Source: in-cyprus.com
You never know, but nothing on the horizon justifies optimism that anything truly significant or positive will emerge from today’s teleconference between the European Energy Commissioner and the relevant ministers of Cyprus and Greece, George Papanastasiou and Stavros Papastavrou.
– The Cypriot side hasn’t changed its position: It’s unwilling to pay at this stage the €25 million it committed to 13 months ago as the first instalment to IPTO for the electrical interconnection expenses in 2025. The Christodoulides government continues to speak vaguely about “IPTO’s commitments, which it must fulfil,” without listing them one by one. However, the Framework of Understanding signed by the two governments in September 2024 doesn’t record any specific obligations for IPTO. The Government implies—without stating it clearly—that unless the geopolitical situation is clarified and unless bathymetric surveys southeast of Crete proceed, it won’t pay the €25 million. But neither the surveys nor anything else are listed as prerequisites for the first instalment, either in the Framework of Understanding or elsewhere. And most importantly: The Cypriot Government still appears to treat the €25 million as pocket money it’ll give IPTO for its expenses in the coming period. It’s not pocket money for future expenses, though. It’s money representing a tiny fraction of what IPTO has already spent on the cable. With the blessings of both governments and the EU.
– The Greek government, for its part, has now stopped even offering the consoling “the maritime surveys will be conducted at the appropriate time.” Not a word about any NAVTEX. But it claims to remain committed to the project. Just as our government is committed. We have two fully committed governments and one completely abstract interconnection.
– And then we have IPTO, desperate to get the €25 million—which it is 100% entitled to—presenting the Cypriot Government’s evasions as the most serious obstacle to substantial progress on the project. While knowing full well that even if it gets the €25 million, we’ll remain at the same impasse. For the well-known reason. Which is the most serious, but not the only one. Because with €25 million a year, IPTO will struggle to meet the financial obligations of the project, especially since it has found neither investors nor lenders. And how could it find any, under these disappointing circumstances?
– And then there’s the European Commission, which at the energy directorate-general level has been pretending for a year not to understand what’s happening and backing IPTO, which keeps rehashing techno-economic loose ends.
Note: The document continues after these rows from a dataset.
30.85], [-8.13, 4.06, 28.91], [-7.16, 6.19, 29.6], [-6.84, 2.09, 29.0], [-2.68, 3.92, 29.04], [-4.23, 0.02, 27.1], [-3.96, 3.91, 26.98], [-5.36, 2.11, 27.22], [-5.22, 5.67, 27.45], [-1.86, 4.24, 26.08], [-1.78, 1.93, 26.27]], "largest_force_eV_per_A": 0.019}, "notes_on_the_results": {"warnings": ["LaGaO₃'s bare levels, and so the dipole, are those of its partly filled plane, and may be far from a real surface's. So may the line-up, where the crystals hardly bond.", "In the slab of Cu₂ZnGeS₄, the elements' potentials have shifted from the bulk's by amounts that differ by 0.29 eV, and their mean places its edges.", "Cu₂ZnGeS₄'s bare levels, and so the dipole, are those of its partly filled plane, and may be far from a real surface's. So may the line-up, where the crystals hardly bond.", "The joined cell has rearranged, moving an atom of Cu in Cu₂ZnGeS₄ by 2.0 Å, and another search could end elsewhere."]}, "run_times": ["structure search with the learned potential PET-MAD and D3 (236 atoms): 888 s on 16 vCPUs (AMD EPYC).", "r²SCAN+rVV10 potentials and edges of a bulk crystal in our DFT code, 2 runs (8 to 20 atoms): 6 to 7 s each on 16 vCPUs (AMD EPYC).", "HSE06 band edges of a bulk crystal in our DFT code (20 atoms): 12 s on 60 vCPUs (AMD EPYC).", "HSE06 band edges of a bulk crystal in our DFT code (8 atoms): 18 s on 16 vCPUs (AMD EPYC).", "r²SCAN+rVV10 relaxation of a slab in our DFT code, 5 runs (96 to 236 atoms): 117 to 2,499 s each on 16 vCPUs (Intel Xeon).", "r²SCAN+rVV10 single point of a slab in our DFT code, 5 runs (96 to 236 atoms): 79 to 804 s each on 16 vCPUs (AMD EPYC, Intel Xeon)."]}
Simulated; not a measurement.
{"formula": "Ti3Nb2Zn3", "space_group": "Immm", "property": "magnetic ground state among collinear orders", "method": {"name": "r²SCAN", "program": "dft", "known_error": "On metals with no moment on V to Ni or in an f shell in our tests, it told rightly whether a magnet has a net moment or is an antiferromagnet in 4 of 7, gave moments to 7 of 18 that have no magnetic order, and made weak magnets' moments several times too large. Its competing phases and elements may have used any of our builds. Put on one zero, their energies agreed within 0.13 meV per atom in nine of ten, but about one magnetic run in fifty ended in another state."}, "notes": ["The moments are spins alone, and a site's is that within a sphere whose radius is about 0.4 of its atom's shortest bond.", "A label such as Ti1 counts that element's sites, in the structure's order.", "r²SCAN can give a metal moments that are too large, or that the real one lacks, and can choose the wrong order."], "caution": "Some of these results are doubtful; see the notes after them.", "values": {"magnetic_order": "antiferromagnetic", "kind_of_order_is_decided_in_this_method": false, "net_moment_μB_per_formula_unit": 0.0, "site_moments_μB": {"Ti1": [0.84, -0.84], "Ti2": [0.61, -0.61], "Nb": [0.04, -0.04]}, "list_of_orders": [{"order": "the ground state's order (spins opposed in none of the Ti1–Ti2 pairs at 2.80 Å, all of the Ti1–Ti1 pairs at 3.87 Å and half of the Ti2–Ti2 pairs at 5.23 Å)", "energy_meV_per_magnetic_atom": -1.7}, {"order": "parallel spins", "energy_meV_per_magnetic_atom": 0}, {"order": "spins opposed in none of the Ti1–Ti2 pairs at 2.80 Å, half of the Ti1–Ti1 pairs at 3.87 Å and 3/4 of the Ti2–Ti2 pairs at 5.23 Å", "energy_meV_per_magnetic_atom": 3.6}]}, "structure": {"cell": {"a": 4.004, "b": 3.872, "c": 16.687}, "sites": [["Ti", "2a", 0, 0, 0], ["Ti", "4j", 0.5, 0, 0.1175], ["Nb", "4i", 0, 0, 0.2465], ["Zn", "2c", 0.5, 0.5, 0], ["Zn", "4j", 0.5, 0, 0.3761]], "relaxed_in": "r²SCAN", "starting_structure": "a calculated one from the Alexandria database"}, "ground_state": {"method": "r²SCAN", "program": "dft", "energy_above_hull_meV_per_atom": 60}, "notes_on_the_results": {"notes": ["By their coarse meshes of k-points, the list's energies can be several meV off.", "The magnetic order is undecided, since the lowest states are too close to rank with confidence. One of them has a net moment of 2.3 μB per formula unit, and the values are for another. Spins are parallel out to 2.80 Å, and opposed in all of the Ti1–Ti1 pairs at 3.87 Å and in all of the Ti2–Ti2 pairs at 3.87 Å. The spins form alternating (011) layers, 3.8 Å apart.", "This is the lowest state found from 14 collinear starts. The list's distances and energies, per Ti, are from rougher runs with fewer k-points, on the structure relaxed from parallel spins. With the full k-points, and relaxed only where that promised a gain, this state lies 1.9 meV per Ti below parallel spins. Relaxing this order promised next to no gain, so its structure is the one to which the parallel start relaxed. The list leaves out further states, from +6.0 up."]}}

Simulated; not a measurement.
{"property": "adsorption energy", "adsorbate": "SiPh(OMe)3", "adsorbate_name": "trimethoxy(phenyl)silane", "adsorbate_formula": "C9H14O3Si", "surface": "amorphous SiO₂ with 4.1 OH per nm²", "series": ["Adsorption of SiPh(OMe)3 on hydroxylated amorphous oxides, changing the oxide", "Adsorption of SiPh(OMe)3 on the metals, nitrides and oxides that meet in selective deposition, changing the surface", "Adsorption of SiPh(OMe)3 on amorphous SiO₂, changing how the surface is ended"], "definition": "The energy of the slab with one adsorbate, less those of the relaxed clean slab and the free adsorbate, so that a negative one means binding. It has no zero-point, thermal or spin–orbit term.", "method": "Plane-wave PAW DFT, with a dipole correction and Gaussian smearing of 0.01 eV, extrapolated to none. r²SCAN+rVV10 relaxed the slabs at a cutoff of 570 eV with the Γ point. rev-vdW-DF2, RPBE-D3, HSE06-D3 and ωB97M-V are self-consistent single points on those structures, at 510 eV (570 for ωB97M-V). D3 is the dftd3 library's, with zero damping for RPBE and Becke–Johnson damping for HSE06. The free adsorbate is in a box, at Γ, relaxed from a conformer that the learned potential OrbMol chose. The DFT code's cutoffs are the middle of a smooth edge, and its single points have its search for lower electronic states. The slab's runs have no spin, and that with the adsorbate was tested for a magnetic state.", "slab": "The slab was cut from a glass that the learned potential PET-MAD-S 1.6 quenched from the melt, and that r²SCAN+rVV10 relaxed to zero stress. Its lower part is held, and the cut bonds there are capped with H or OH. That potential chose which silanols to condense, and annealed the top, and r²SCAN+rVV10 then chose among several forms. Its cell has 60 O, 29 Si and 12 H, and one adsorbate on one side, which is 0.69 per nm².", "search": "The learned potential PET-MAD with D3 and another learned potential proposed poses from 240 starts and 56 further moves. DFT took a few steps in 10 trials, and went on to relax 3. The search was for the whole molecule, and didn't look for its reactions, whose products may lie much lower. Starts were put in contact, so a barrier may lie between the gas and a structure here.", "known_errors": "Against 14 measured energies of small molecules on hydroxylated silica, r²SCAN+rVV10 failed our check. It missed them by 0.51 eV on average (95% of their mean), mostly binding too strongly, and changes between like cases by 0.30 eV (326%). The other methods' errors in the energies were 83% in rev-vdW-DF2, 78% in RPBE-D3, 101% in HSE06-D3 and 93% in ωB97M-V. All but one of those cases set a powder against the best site of a small patch of glass, which has deep hollows and strained Si. They leave out additions across a Si–O bond, by a rule made after the first results. On quartz, the one crystal, r²SCAN+rVV10's error was 5%. None of those adsorbates had Si. In 76 adsorptions of molecules on silicon and, less often, its oxide and nitride, mostly weak ones, the mean differences from our values corrected to CCSD(T) were 8% (0.05 eV) for r²SCAN+rVV10, 10% for rev-vdW-DF2, 12% for ωB97M-V, 15% for RPBE-D3 and 17% for HSE06-D3. In 70 random cases, two searches that were at least as thorough as this one differed by over 0.05 eV in five (by up to 1.2 eV, or about 50%), and in a sixth only one of them found a minimum with the molecule whole. So a lower structure is missed in a few per cent or more. In 25 cases, 1.3 to 2 times the area moved the energy by 0.02 eV on average (1%), and 0.19 at most. In 27 cases on nine crystalline faces, a slab half as thick again moved it by 0.01 eV on average (1%) and 0.08 at most, but on rutile TiO₂(110) the thickness moved it by up to 0.3 eV (12%). In r²SCAN+rVV10, freeing the upper half of the held atoms moved 20 molecules' binding energies on five glass slabs ended with OH, F or NHx by 0.01 eV on average (1%) and 0.06 at most (4%), but those on bare alumina and dried silica by up to 18% and 28%.", "notes": ["This is one patch of 1.5 nm² of one glass, whose sites differ from each other and from other patches'. It has strained small rings, and hollows about 5 Å deep.", "The clean face also has a rearranged form, which lies about 1.6 eV below its first one in r²SCAN+rVV10, in a slab of 101 atoms. The energies here count from a higher, metastable form."], "adsorption_energy_eV": {"r²SCAN+rVV10": -1.46, "rev-vdW-DF2": -1.38, "RPBE-D3": -1.37, "HSE06-D3": -1.64, "ωB97M-V": -1.53}, "agreement": "The 5 functionals agree on the sign. They span 0.27 eV, or 18% of r²SCAN+rVV10's value.", "log10_of_the_desorption_rate_per_s": {"about": "Only an estimate, which takes the binding energy for the barrier. Its prefactor of 1e16 per second is assumed, and could be off by two or three powers of ten. Each 0.1 eV of error in the energy is about another, and r²SCAN+rVV10 mostly binds too strongly, so the true rate is probably higher, and may lie outside the range. A reaction may come first.", "150 °C": {"r²SCAN+rVV10": -1, "range_over_the_functionals": [-4, 0]}, "300 °C": {"r²SCAN+rVV10": 3, "range_over_the_functionals": [2, 4]}}, "in_r²SCAN+rVV10": {"geometry": {"about": "A bond here is a distance within 0.4 Å of the sum of two covalent radii, or 0.3 Å with H.", "binding": "No atom of it is within bonding distance of the surface. It accepts 2 hydrogen bonds.", "hydrogen_bonds_ang": [{"surface O–H···O": 1.67}, {"surface O–H···O": 1.71}], "height_of_its_lowest_C_over_the_outermost_O_ang": -2.03, "its_most_changed_bonds_free_and_adsorbed_ang": {"Si–O": [[1.629, 1.651], [1.626, 1.639], [1.637, 1.625]], "Si–C": [[1.85, 1.831]], "C–O": [[1.422, 1.441], [1.419, 1.434], [1.42, 1.426]]}, "largest_move_in_the_slab_but_for_H_ang": {"O": 0.25}, "shortest_distance_to_its_periodic_images_ang": 5.42}, "parts_of_the_energy_eV": {"straining_the_slab": 0.2, "straining_the_adsorbate": 0.13, "between_its_periodic_images_without_the_slab": -0.01, "joining_the_two_in_those_shapes": -1.78}, "rVV10's_term_within_the_whole_eV": -0.67, "bader_charges_e": {"net_on_the_adsorbate's_atoms": 0.09, "at_its_closest_bonds_before_and_after": {"surface H (which had bonds to 1 O)": [0.63, 0.67], "adsorbate O (which had bonds to 1 C and 1 Si)": [-1.42, -1.41]}}, "dipole_of_the_free_adsorbate_debye": 0.9, "shift_of_the_vacuum_level_on_adsorption_eV": -0.39, "other_relaxed_structures": [{"binding": "No atom of it is within bonding distance of the surface. It accepts 2 hydrogen bonds.", "energy_from_the_same_zero_eV": -1.32}], "structure": {"about": "In Å, from the slab's nearest atom, with z along the outward normal.", "cell_ang": [[12.048, 0.0, 0.0], [-0.184, 12.041, 0.0], [0.0, 0.0, 35.0]], "adsorbate": ["Si 2.18 -1.83 0.89", "C 3.70 0.44 0.23", "C 4.58 1.18 -0.54", "C 5.05 0.66 -1.74", "C 4.64 -0.59 -2.17", "C 3.78 -1.34 -1.39", "C 3.28 -0.83 -0.18", "H 3.33 0.85 1.17", "H 4.91 2.16 -0.21", "H 5.72 1.25 -2.35", "H 5.00 -0.98 -3.11", "H 3.46 -2.33 -1.73", "C 4.16 -2.21 2.71", "O 2.78 -2.06 2.38", "H 4.81 -1.93 1.88", "H 4.38 -1.57 3.57", "H 4.36 -3.25 2.99", "C -0.27 -1.50 1.99", "O 0.74 -1.07 1.05", "H -0.99 -0.69 2.09", "H 0.19 -1.71 2.96", "H -0.77 -2.39 1.61", "C 2.69 -4.43 0.40", "O 1.84 -3.29 0.19", "H 3.68 -4.25 -0.04", "H 2.80 -4.64 1.46", "H 2.23 -5.28 -0.09"], "nearest_atoms_of_the_slab": ["H 0.00 0.00 0.00", "H 0.25 -3.68 -0.31", "O -0.70 -3.89 -0.41", "O 2.77 -7.35 -1.42", "O -0.70 0.53 -0.44", "O 6.69 3.19 -3.82", "O 8.23 1.27 -3.12", "O 7.45 2.71 -0.96", "O 7.43 -2.02 -2.80", "O 5.05 -6.16 -1.37", "O 2.24 -2.88 -4.09", "O 4.42 2.23 -4.74", "Si 8.55 1.72 -1.57", "H -2.50 0.19 -0.37", "Si 3.85 -6.57 -2.36", "H 7.42 3.65 -1.19", "O 6.48 -4.02 -1.36", "O 1.97 -0.22 -3.70", "O 3.24 -5.21 -3.03", "Si 5.25 3.60 -4.40", "Si 7.95 2.29 -4.34", "O 6.82 -2.17 -5.50", "O 4.67 -1.05 -6.32", "O 2.26 2.39 -2.62", "Si 7.91 -2.36 -4.31", "O 7.59 -1.99 -0.14", "O 8.63 0.38 -0.64", "Si 2.30 -4.52 -4.16"]}}, "orbital_levels_from_the_vacuum_eV": {"about": "A thin slab's edges differ from a thick crystal's, and may be those of either face. An empty level within 1.2 eV of the vacuum is left out.", "r²SCAN+rVV10": {"clean_slab_over_the_whole_zone": {"highest_filled": -8.15, "lowest_empty": -1.94}, "free_adsorbate": {"highest_filled": -6.49, "lowest_empty": -1.35}, "with_the_adsorbate_on_the_mesh": {"highest_filled": -6.45, "lowest_empty": -1.52, "shares_of_those_on_the_adsorbate": [0.96, 0.93]}}, "HSE06": {"clean_slab_over_the_whole_zone": {"highest_filled": -9.09, "lowest_empty": -1.75}, "free_adsorbate": {"highest_filled": -6.94}, "with_the_adsorbate_on_the_mesh": {"highest_filled": -6.85, "lowest_empty": -1.26, "shares_of_those_on_the_adsorbate": [0.97, 0.06]}}}, "runs_below": "They are those on the slab with its adsorbate, and any that ran out of memory. The references' had like inputs, and are left out with their warnings. The first steps were stopped after six on purpose, which the DFT code can call a failure.", "run_times": ["relaxations with a learned potential, and not DFT (128 atoms): 58 s on one shared H100.", "search for poses with the learned potential PET-MAD-S 1.6.0 and D3 (128 atoms): 2,416 s on 16 vCPUs (AMD EPYC).", "r²SCAN+rVV10 first steps from several poses in the DFT code, 3 runs (128 atoms): 255 to 401 s each on 8 vCPUs (AMD EPYC).", "r²SCAN+rVV10 relaxation, 3 runs (128 atoms): 232 to 463 s each on 8 vCPUs (AMD EPYC).", "run in the DFT code that needed more memory, 2 runs: 100 to 123 s each on 8 vCPUs (AMD EPYC).", "r²SCAN+rVV10 single point, 2 runs (128 atoms): 115 to 198 s each on 16 vCPUs (AMD EPYC).", "rev-vdW-DF2 and RPBE single points (128 atoms): 50 s on 8 vCPUs (AMD EPYC).", "HSE06 single point (128 atoms): 13 s on one H100.", "ωB97M-V single point (128 atoms): 24 s on one H100."]}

Today, Energy Commissioner Don Jorgensen makes his first official appearance in this mess. If he too kicks the can down the road to “Karagiozis’s wedding” (A right circus) and starts parroting the lines about “regulatory gaps” and outstanding payments, without “cutting to the chase” about what will happen with the surveys being blocked by a third country while the EU remains unmoved, it means hopes have vanished and each side must now prepare to save its skin—or limit its damage—when the time comes for assigning or accepting responsibility for the shipwreck that appears to be imminent.
The side that might “more easily” manage the risk of being loaded with undue responsibility is the Cypriot one. By paying the €25 million. As a first instalment, because we already owe more. And by waiting for the maritime surveys from IPTO. Which will wait for the NAVTEX from the Greek authorities.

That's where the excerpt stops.